I have one more month left on my driver’s license renewal extension, yet I did it this week. I was so proud of myself, only two months past my birthday. Some of the pride decreased when I acknowledged that it only happened so timely by accident. I studied online when would be the best time to attempt to go to the DMV. Google told me which day of the week, what time of the day, and which part of the month. Out of the three pieces of advice only one of them fit the criteria the day I decided to “just drive by to check out the crowd”. The parking lot was sparse so I decided to give it a try. I expected to be sent home for better documentation to be able to get a Real ID.

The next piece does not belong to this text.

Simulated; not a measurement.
{"formula": "BiAlBr6", "space_group": "P-1", "property": "infrared spectrum", "method": {"name": "r²SCAN+rVV10, from the harmonic vibrations at Γ and the Born charges, with the response to a field in r²SCAN", "program": "dft", "known_error": "In our tests of r²SCAN on 200 measured infrared and Raman lines of 41 crystals, half of the frequencies were within 1.6% and nine in ten within 7%, soft ones worst, but no intensity was compared with a measurement."}, "notes": ["By symmetry, the optical modes are 24Ag, seen in Raman spectra alone; and 21Au, seen in infrared spectra alone.", "Only a few kinds of bond are examined in naming a mode's motion, so it may also stretch others.", "The lines are at their harmonic, transverse frequencies. Stability away from Γ wasn't calculated. Intensities are areas, averaged over directions and for a mole of the formula as it's written. A relative one has the largest as 100, and is null where symmetry forbids the line. Only the main shares of the kinetic energy are given.", "The values leave out spin–orbit coupling.", "The remaining notes are on the crystal's structure and ground state.", "Without spin–orbit coupling, the gap in r²SCAN+rVV10 of a compound of Pb, Bi or Po can be far wider than the real one, as it is in PbTe and Bi₂Te₃.", "With spin–orbit coupling a gap in r²SCAN+rVV10 is usually too narrow, so it needn't be nearer the real one than the gap without."], "values": {"infrared_active_lines": 21, "strongest_line_cm-1": 378, "its_intensity_km_per_mol": 352, "total_intensity_km_per_mol": 1371, "highest_polar_longitudinal_frequency_cm-1": 442, "lines": [{"frequency_cm-1": 27, "symmetry": "Ag", "relative_intensity": null, "raman_active": true, "kinetic_energy": "Br 62%, Bi 37%"}, {"frequency_cm-1": 28, "symmetry": "Au", "relative_intensity": 0, "raman_active": false, "kinetic_energy": "Br 89%", "motion": "turns AlBr₄ groups"}, {"frequency_cm-1": 38, "symmetry": "Ag", "relative_intensity": null, "raman_active": true, "kinetic_energy": "Br 53%, Bi 46%"}, {"frequency_cm-1": 40, "symmetry": "Au", "relative_intensity": 3, "raman_active": false, "kinetic_energy": "Br 83%"}, {"frequency_cm-1": 41, "symmetry": "Ag", "relative_intensity": null, "raman_active": true, "kinetic_energy": "Br 92%", "motion": "turns AlBr₄ groups"}, {"frequency_cm-1": 46, "symmetry": "Ag", "relative_intensity": null, "raman_active": true, "kinetic_energy": "Br 69%, Bi 24%"}, {"frequency_cm-1": 48, "symmetry": "Ag", "relative_intensity": null, "raman_active": true, "kinetic_energy": "Br 81%"}, {"frequency_cm-1": 50, "symmetry": "Au", "relative_intensity": 10, "raman_active": false, "kinetic_energy": "Br 67%, Bi 32%"}, {"frequency_cm-1": 52, "symmetry": "Ag", "relative_intensity": null, "raman_active": true, "kinetic_energy": "Br 78%, Bi 21%"}, {"frequency_cm-1": 57, "symmetry": "Au", "relative_intensity": 7, "raman_active": false, "kinetic_energy": "Br 78%, Bi 19%"}, {"frequency_cm-1": 57, "symmetry": "Ag", "relative_intensity": null, "raman_active": true, "kinetic_energy": "Br 94%"}, {"frequency_cm-1": 60, "symmetry": "Au", "relative_intensity": 3, "raman_active": false, "kinetic_energy": "Br 82%"}, {"frequency_cm-1": 66, "symmetry": "Au", "relative_intensity": 3, "raman_active": false, "kinetic_energy": "Br 89%"}, {"frequency_cm-1": 66, "symmetry": "Ag", "relative_intensity": null, "raman_active": true, "kinetic_energy": "Br 73%, Bi 22%"}, {"frequency_cm-1": 67, "symmetry": "Au", "relative_intensity": 1, "raman_active": false, "kinetic_energy": "Br 95%"}, {"frequency_cm-1": 68, "symmetry": "Ag", "relative_intensity": null, "raman_active": true, "kinetic_energy": "Br 87%"}, {"frequency_cm-1": 70, "symmetry": "Au", "relative_intensity": 4, "raman_active": false, "kinetic_energy": "Br 72%, Bi 25%"}, {"frequency_cm-1": 74, "symmetry": "Ag", "relative_intensity": null, "raman_active": true, "kinetic_energy": "Br 88%"}, {"frequency_cm-1": 78, "symmetry": "Ag", "relative_intensity": null, "raman_active": true, "kinetic_energy": "Br 91%"}, {"frequency_cm-1": 86, "symmetry": "Au", "relative_intensity": 5, "raman_active": false, "kinetic_energy": "Br 92%"}, {"frequency_cm-1": 88, "symmetry": "Ag", "relative_intensity": null, "raman_active": true, "kinetic_energy": "Br 77%, Bi 22%"}, {"frequency_cm-1": 89, "symmetry": "Au", "relative_intensity": 8, "raman_active": false, "kinetic_energy": "Br 97%"}, {"frequency_cm-1": 92, "symmetry": "Ag", "relative_intensity": null, "raman_active": true, "kinetic_energy": "Br 74%, Bi 24%"}, {"frequency_cm-1": 96, "symmetry": "Au", "relative_intensity": 16, "raman_active": false, "kinetic_energy": "Br 94%", "motion": "bends AlBr₄ groups"}, {"frequency_cm-1": 102, "symmetry": "Ag", "relative_intensity": null, "raman_active": true, "kinetic_energy": "Br 96%", "motion": "bends AlBr₄ groups"}, {"frequency_cm-1": 108, "symmetry": "Ag", "relative_intensity": null, "raman_active": true, "kinetic_energy": "Br 92%", "motion": "bends AlBr₄ groups"}, {"frequency_cm-1": 109, "symmetry": "Au", "relative_intensity": 3, "raman_active": false, "kinetic_energy": "Br 88%", "motion": "bends AlBr₄ groups"}, {"frequency_cm-1": 113, "symmetry": "Ag", "relative_intensity": null, "raman_active": true, "kinetic_energy": "Br 92%", "motion": "bends AlBr₄ groups"}, {"frequency_cm-1": 115, "symmetry": "Au", "relative_intensity": 4, "raman_active": false, "kinetic_energy": "Br 91%", "motion": "bends AlBr₄ groups"}, {"frequency_cm-1": 126, "symmetry": "Ag", "relative_intensity": null, "raman_active": true, "kinetic_energy": "Br 96%", "motion": "bends AlBr₄ groups"}, {"frequency_cm-1": 130, "symmetry": "Au", "relative_intensity": 5, "raman_active": false, "kinetic_energy": "Br 95%", "motion": "bends AlBr₄ groups"}, {"frequency_cm-1": 131, "symmetry": "Ag", "relative_intensity": null, "raman_active": true, "kinetic_energy": "Br 94%", "motion": "stretches Bi–Br"}, {"frequency_cm-1": 141, "symmetry": "Au", "relative_intensity": 22, "raman_active": false, "kinetic_energy": "Br 84%, Bi 15%", "motion": "stretches Bi–Br"}, {"frequency_cm-1": 153, "symmetry": "Au", "relative_intensity": 23, "raman_active": false, "kinetic_energy": "Br 73%, Bi 27%", "motion": "stretches Bi–Br"}, {"frequency_cm-1": 161, "symmetry": "Ag", "relative_intensity": null, "raman_active": true, "kinetic_energy": "Br 80%, Bi 20%", "motion": "stretches Bi–Br"}, {"frequency_cm-1": 206, "symmetry": "Ag", "relative_intensity": null, "raman_active": true, "kinetic_energy": "Br 86%", "motion": "stretches Bi–Br"}, {"frequency_cm-1": 206, "symmetry": "Au", "relative_intensity": 17, "raman_active": false, "kinetic_energy": "Br 85%", "motion": "stretches Bi–Br"}, {"frequency_cm-1": 210, "symmetry": "Au", "relative_intensity": 11, "raman_active": false, "kinetic_energy": "Br 91%", "motion": "stretches Al–Br symmetrically"}, {"frequency_cm-1": 211, "symmetry": "Ag", "relative_intensity": null, "raman_active": true, "kinetic_energy": "Br 89%", "motion": "stretches Al–Br symmetrically"}, {"frequency_cm-1": 372, "symmetry": "Ag", "relative_intensity": null, "raman_active": true, "kinetic_energy": "Al 82%, Br 17%", "motion": "stretches Al–Br antisymmetrically"}, {"frequency_cm-1": 373, "symmetry": "Au", "relative_intensity": 69, "raman_active": false, "kinetic_energy": "Al 81%, Br 19%", "motion": "stretches Al–Br antisymmetrically"}, {"frequency_cm-1": 377, "symmetry": "Ag", "relative_intensity": null, "raman_active": true, "kinetic_energy": "Al 81%, Br 19%", "motion": "stretches Al–Br antisymmetrically"}, {"frequency_cm-1": 378, "symmetry": "Au", "relative_intensity": 100, "raman_active": false, "kinetic_energy": "Al 82%, Br 18%", "motion": "stretches Al–Br antisymmetrically"}, {"frequency_cm-1": 425, "symmetry": "Au", "relative_intensity": 75, "raman_active": false, "kinetic_energy": "Al 83%, Br 17%", "motion": "stretches Al–Br antisymmetrically"}, {"frequency_cm-1": 426, "symmetry": "Ag", "relative_intensity": null, "raman_active": true, "kinetic_energy": "Al 83%, Br 17%", "motion": "stretches Al–Br antisymmetrically"}]}, "structure": {"cell": {"a": 7.604, "b": 7.715, "c": 9.662, "alpha": 103.99, "beta": 102.38, "gamma": 100.58}, "sites": [["Bi", "2i", 0.0196, 0.1968, 0.2075], ["Al", "2i", 0.2253, 0.3198, 0.6563], ["Br", "2i", 0.0869, 0.7588, 0.4597], ["Br", "2i", 0.2033, 0.9328, 0.0936], ["Br", "2i", 0.2102, 0.469, 0.1444], ["Br", "2i", 0.3194, 0.6314, 0.7926], ["Br", "2i", 0.3186, 0.1559, 0.8154], ["Br", "2i", 0.3672, 0.2589, 0.464]], "relaxed_in": "r²SCAN+rVV10", "starting_structure": "a measured one from the Crystallography Open Database"}, "ground_state": {"method": "r²SCAN+rVV10", "program": "dft", "energy_above_hull_meV_per_atom": 1, "magnetic_order": "none"}, "notes_on_the_results": {"notes": ["The Born charges, as means over directions and each element's atoms, are 3.89 for Bi, 2.58 for Al and −1.08 for Br. A line's dipole needn't follow from the mean Born charges, since their principal values run from 1.57 to 3.20 for Al and from −2.46 to −0.25 for Br."]}, "run_times": {"this_property": ["r²SCAN+rVV10 finite-difference Γ-point phonons with their ground state (16 atoms, 18 k-points): 2.5 min on 16 vCPUs (AMD EPYC).", "r²SCAN DFPT permittivity and Born charges with their ground state (16 atoms, 18 k-points, further k-points of its own for the field's response): 40 s on 16 vCPUs (AMD EPYC).", "Together these used 51 vCPU-minutes."]}}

I exited my parked car at 11:56 a.m. I didn’t have to step on a Stress-O-Meter as I entered. Nobody was in front of me and I was greeted by a friendly woman who graciously paged through the autobiography I handed her. She pulled out all of the appropriate pages, told me to keep those on top, and directed me to the camera. So far, so good.

Palms dry, respiration regular, no nausea; the assessment of my stress level shows my experience so far wasn’t worth any of the anxiety that had been associated with anticipating this visit. My next stops were the photographer, the intake person and the clerk. Every person I encountered was cheerful, helpful and knowledgeable. My only blip was needing to have multiple pictures taken. I didn’t ask why. I sat down in my car at 12:26 p.m with my stress level at “pleasantly surprised”.

Anne VandeMoortel, a regular columnist, is a Moline school nurse, blogger, grandmother of five, Prader-Willi mother, serial hobbyist, and collector of people and their stories.